Problem description:
Show all the lines in the data below that include the word "supercell".
____ Data in this exercise
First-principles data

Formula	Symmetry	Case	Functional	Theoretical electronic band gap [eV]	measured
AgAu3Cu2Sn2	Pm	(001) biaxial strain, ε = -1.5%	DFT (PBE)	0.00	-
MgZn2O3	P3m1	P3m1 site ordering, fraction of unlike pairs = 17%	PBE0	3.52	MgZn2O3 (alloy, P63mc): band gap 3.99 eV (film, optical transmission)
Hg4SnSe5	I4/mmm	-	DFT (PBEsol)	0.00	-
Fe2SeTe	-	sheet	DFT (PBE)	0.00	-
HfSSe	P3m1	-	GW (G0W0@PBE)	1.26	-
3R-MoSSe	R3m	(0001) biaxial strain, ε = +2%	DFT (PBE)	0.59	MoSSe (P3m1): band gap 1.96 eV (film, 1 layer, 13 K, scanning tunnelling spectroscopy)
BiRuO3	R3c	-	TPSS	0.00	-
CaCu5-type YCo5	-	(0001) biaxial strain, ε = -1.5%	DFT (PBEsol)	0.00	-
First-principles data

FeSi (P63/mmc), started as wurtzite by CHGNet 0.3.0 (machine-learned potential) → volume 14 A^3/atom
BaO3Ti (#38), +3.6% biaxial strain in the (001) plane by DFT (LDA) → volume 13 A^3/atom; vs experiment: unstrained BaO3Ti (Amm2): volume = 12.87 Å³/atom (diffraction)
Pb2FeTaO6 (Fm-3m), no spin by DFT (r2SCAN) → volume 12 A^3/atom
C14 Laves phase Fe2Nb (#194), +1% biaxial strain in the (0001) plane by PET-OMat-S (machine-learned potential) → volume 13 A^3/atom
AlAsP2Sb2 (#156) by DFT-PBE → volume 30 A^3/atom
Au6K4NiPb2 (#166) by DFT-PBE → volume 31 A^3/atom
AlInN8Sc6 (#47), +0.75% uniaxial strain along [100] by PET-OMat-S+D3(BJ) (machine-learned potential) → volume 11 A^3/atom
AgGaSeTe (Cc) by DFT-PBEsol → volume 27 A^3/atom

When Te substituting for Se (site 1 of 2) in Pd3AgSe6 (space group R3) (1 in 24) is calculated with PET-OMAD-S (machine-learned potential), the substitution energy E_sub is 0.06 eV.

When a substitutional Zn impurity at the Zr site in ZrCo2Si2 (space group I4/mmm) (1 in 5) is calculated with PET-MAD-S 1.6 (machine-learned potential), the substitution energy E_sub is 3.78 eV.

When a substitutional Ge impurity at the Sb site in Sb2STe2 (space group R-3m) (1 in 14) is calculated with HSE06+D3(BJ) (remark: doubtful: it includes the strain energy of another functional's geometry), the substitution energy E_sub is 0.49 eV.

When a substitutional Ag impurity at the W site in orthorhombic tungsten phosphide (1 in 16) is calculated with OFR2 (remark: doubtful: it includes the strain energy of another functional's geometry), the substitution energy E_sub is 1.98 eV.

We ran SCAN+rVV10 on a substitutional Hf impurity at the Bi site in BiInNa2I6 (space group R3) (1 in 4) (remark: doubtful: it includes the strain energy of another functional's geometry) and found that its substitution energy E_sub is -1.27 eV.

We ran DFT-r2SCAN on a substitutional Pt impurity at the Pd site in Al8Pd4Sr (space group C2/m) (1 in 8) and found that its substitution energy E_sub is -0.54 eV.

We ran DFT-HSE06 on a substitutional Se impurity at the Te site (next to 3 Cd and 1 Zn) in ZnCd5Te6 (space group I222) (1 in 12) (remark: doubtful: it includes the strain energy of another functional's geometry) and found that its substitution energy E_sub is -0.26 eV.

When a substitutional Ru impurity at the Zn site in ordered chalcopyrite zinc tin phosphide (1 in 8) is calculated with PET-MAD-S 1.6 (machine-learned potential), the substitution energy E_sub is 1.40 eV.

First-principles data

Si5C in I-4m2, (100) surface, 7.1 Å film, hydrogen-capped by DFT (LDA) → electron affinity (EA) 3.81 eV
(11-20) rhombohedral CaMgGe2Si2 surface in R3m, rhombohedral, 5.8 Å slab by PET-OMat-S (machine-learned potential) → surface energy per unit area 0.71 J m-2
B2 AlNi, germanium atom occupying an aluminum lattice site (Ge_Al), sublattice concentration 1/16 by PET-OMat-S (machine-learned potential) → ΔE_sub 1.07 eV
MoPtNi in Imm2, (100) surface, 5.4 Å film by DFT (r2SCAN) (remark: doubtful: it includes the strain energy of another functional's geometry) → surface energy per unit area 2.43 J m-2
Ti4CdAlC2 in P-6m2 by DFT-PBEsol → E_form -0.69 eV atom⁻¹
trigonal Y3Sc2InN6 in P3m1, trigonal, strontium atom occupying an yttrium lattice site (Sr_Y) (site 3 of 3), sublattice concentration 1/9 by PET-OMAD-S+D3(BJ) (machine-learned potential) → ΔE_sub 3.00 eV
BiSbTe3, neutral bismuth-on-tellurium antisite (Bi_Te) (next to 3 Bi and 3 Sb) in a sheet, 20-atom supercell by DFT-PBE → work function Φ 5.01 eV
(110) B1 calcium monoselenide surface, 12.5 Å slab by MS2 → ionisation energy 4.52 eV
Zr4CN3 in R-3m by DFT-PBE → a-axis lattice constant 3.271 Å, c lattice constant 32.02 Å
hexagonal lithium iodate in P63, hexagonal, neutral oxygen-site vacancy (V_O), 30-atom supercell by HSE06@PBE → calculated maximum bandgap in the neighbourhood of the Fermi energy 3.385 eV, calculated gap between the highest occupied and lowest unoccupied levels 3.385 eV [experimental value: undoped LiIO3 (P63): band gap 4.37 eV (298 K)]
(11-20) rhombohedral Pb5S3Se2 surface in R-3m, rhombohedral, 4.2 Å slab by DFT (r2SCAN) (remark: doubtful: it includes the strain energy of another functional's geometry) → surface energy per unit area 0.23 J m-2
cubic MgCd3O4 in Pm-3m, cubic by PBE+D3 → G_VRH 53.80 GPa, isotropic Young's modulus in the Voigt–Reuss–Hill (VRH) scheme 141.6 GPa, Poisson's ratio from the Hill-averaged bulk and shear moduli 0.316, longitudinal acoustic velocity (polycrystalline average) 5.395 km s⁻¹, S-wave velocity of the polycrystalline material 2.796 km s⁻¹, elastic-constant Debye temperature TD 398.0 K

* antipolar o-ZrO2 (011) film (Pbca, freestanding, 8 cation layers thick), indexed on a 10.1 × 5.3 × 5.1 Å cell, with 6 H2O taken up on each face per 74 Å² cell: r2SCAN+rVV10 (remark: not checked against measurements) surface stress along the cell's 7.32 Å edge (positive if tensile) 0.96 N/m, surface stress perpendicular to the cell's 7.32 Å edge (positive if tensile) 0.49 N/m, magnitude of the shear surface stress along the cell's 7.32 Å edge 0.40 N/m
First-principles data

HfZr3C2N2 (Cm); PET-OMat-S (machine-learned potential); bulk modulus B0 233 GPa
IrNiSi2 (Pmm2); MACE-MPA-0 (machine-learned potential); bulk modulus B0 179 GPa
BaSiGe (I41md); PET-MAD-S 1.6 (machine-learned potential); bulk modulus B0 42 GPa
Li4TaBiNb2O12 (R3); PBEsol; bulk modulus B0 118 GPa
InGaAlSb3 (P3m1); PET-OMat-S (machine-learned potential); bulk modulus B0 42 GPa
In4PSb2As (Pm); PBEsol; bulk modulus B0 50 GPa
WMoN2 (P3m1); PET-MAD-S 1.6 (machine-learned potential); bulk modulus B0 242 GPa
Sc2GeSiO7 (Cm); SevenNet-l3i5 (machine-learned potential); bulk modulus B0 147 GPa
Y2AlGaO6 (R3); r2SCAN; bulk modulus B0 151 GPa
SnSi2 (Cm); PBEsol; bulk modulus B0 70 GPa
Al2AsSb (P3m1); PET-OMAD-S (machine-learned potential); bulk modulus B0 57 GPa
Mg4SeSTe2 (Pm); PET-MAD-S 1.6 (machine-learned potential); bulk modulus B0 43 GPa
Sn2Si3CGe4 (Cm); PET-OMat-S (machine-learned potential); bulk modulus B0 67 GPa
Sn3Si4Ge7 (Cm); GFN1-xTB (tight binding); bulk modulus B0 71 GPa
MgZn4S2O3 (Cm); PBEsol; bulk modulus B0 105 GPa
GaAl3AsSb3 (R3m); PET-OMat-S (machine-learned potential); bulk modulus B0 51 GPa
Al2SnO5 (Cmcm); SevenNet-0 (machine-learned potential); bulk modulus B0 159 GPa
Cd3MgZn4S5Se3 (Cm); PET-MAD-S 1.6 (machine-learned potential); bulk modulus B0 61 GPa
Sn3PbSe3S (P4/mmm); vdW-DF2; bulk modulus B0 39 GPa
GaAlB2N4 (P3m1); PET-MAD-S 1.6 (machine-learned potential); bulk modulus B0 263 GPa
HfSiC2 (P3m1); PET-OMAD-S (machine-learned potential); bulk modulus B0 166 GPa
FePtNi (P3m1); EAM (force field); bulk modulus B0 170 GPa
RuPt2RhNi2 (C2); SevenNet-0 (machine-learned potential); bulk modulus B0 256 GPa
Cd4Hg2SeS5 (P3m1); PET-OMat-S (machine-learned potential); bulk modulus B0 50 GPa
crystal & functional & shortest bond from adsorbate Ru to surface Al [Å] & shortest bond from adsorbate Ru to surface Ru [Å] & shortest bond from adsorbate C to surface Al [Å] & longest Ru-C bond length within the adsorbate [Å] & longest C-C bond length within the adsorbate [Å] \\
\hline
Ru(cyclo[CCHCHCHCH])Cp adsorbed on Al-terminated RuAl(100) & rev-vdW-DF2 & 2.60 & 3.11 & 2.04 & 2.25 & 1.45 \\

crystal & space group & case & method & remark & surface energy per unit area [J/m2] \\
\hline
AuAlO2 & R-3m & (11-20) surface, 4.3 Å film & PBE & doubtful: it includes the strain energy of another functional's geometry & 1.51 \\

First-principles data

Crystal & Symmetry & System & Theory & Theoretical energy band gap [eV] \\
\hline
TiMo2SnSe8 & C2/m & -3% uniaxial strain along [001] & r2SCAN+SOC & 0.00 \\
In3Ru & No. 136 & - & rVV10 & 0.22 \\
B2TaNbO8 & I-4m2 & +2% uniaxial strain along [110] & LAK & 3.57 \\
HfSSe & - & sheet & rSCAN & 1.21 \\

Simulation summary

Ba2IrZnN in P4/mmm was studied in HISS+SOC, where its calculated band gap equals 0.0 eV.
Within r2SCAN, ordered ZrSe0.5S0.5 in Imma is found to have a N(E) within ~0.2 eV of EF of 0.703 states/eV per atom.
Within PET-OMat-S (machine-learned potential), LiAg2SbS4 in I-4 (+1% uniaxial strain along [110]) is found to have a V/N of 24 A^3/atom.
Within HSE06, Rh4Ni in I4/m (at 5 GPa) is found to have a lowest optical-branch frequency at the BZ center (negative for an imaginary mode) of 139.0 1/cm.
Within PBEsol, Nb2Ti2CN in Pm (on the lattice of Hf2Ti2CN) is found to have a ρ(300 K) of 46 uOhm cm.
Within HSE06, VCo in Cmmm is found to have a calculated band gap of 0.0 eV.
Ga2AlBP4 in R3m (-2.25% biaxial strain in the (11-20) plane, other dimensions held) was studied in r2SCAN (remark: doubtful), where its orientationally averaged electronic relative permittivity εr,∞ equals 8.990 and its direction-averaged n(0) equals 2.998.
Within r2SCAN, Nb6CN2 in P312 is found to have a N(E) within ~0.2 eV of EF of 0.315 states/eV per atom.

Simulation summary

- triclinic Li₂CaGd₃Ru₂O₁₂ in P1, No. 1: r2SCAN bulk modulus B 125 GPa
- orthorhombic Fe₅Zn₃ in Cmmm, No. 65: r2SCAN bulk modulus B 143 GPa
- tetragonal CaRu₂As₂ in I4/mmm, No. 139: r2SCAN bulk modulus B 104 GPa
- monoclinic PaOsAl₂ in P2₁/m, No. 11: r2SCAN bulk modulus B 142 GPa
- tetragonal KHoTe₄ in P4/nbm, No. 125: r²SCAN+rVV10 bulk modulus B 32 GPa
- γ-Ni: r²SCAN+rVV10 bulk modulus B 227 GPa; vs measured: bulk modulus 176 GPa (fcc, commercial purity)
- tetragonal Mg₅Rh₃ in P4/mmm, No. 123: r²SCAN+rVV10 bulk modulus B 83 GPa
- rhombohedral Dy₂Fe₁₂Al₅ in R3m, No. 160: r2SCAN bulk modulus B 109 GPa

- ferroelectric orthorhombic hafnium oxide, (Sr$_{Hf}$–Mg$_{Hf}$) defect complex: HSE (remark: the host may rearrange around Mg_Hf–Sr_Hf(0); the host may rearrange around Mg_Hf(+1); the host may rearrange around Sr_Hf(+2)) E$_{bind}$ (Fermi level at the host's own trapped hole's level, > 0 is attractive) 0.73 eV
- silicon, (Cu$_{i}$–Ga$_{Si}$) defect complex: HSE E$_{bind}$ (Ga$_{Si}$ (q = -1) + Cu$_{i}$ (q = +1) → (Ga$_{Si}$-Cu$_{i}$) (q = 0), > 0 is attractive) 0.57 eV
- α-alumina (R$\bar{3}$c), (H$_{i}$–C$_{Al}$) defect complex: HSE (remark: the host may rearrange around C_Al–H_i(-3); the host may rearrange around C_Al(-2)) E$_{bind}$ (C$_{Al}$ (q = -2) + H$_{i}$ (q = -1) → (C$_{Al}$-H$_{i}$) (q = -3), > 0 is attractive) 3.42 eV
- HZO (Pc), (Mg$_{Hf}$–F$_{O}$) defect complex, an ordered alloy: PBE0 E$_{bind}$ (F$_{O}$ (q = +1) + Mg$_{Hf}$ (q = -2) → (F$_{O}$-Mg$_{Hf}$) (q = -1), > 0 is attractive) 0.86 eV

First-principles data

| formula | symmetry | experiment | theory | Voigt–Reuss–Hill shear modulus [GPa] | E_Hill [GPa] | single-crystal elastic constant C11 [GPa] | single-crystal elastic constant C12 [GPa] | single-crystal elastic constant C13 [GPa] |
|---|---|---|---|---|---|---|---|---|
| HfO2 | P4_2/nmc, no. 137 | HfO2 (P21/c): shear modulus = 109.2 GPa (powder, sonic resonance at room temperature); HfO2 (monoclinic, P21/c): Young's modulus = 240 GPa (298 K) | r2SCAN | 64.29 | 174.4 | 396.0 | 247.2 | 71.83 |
________
Completed task:
BiSbTe3, neutral bismuth-on-tellurium antisite (Bi_Te) (next to 3 Bi and 3 Sb) in a sheet, 20-atom supercell by DFT-PBE → work function Φ 5.01 eV
hexagonal lithium iodate in P63, hexagonal, neutral oxygen-site vacancy (V_O), 30-atom supercell by HSE06@PBE → calculated maximum bandgap in the neighbourhood of the Fermi energy 3.385 eV, calculated gap between the highest occupied and lowest unoccupied levels 3.385 eV [experimental value: undoped LiIO3 (P63): band gap 4.37 eV (298 K)]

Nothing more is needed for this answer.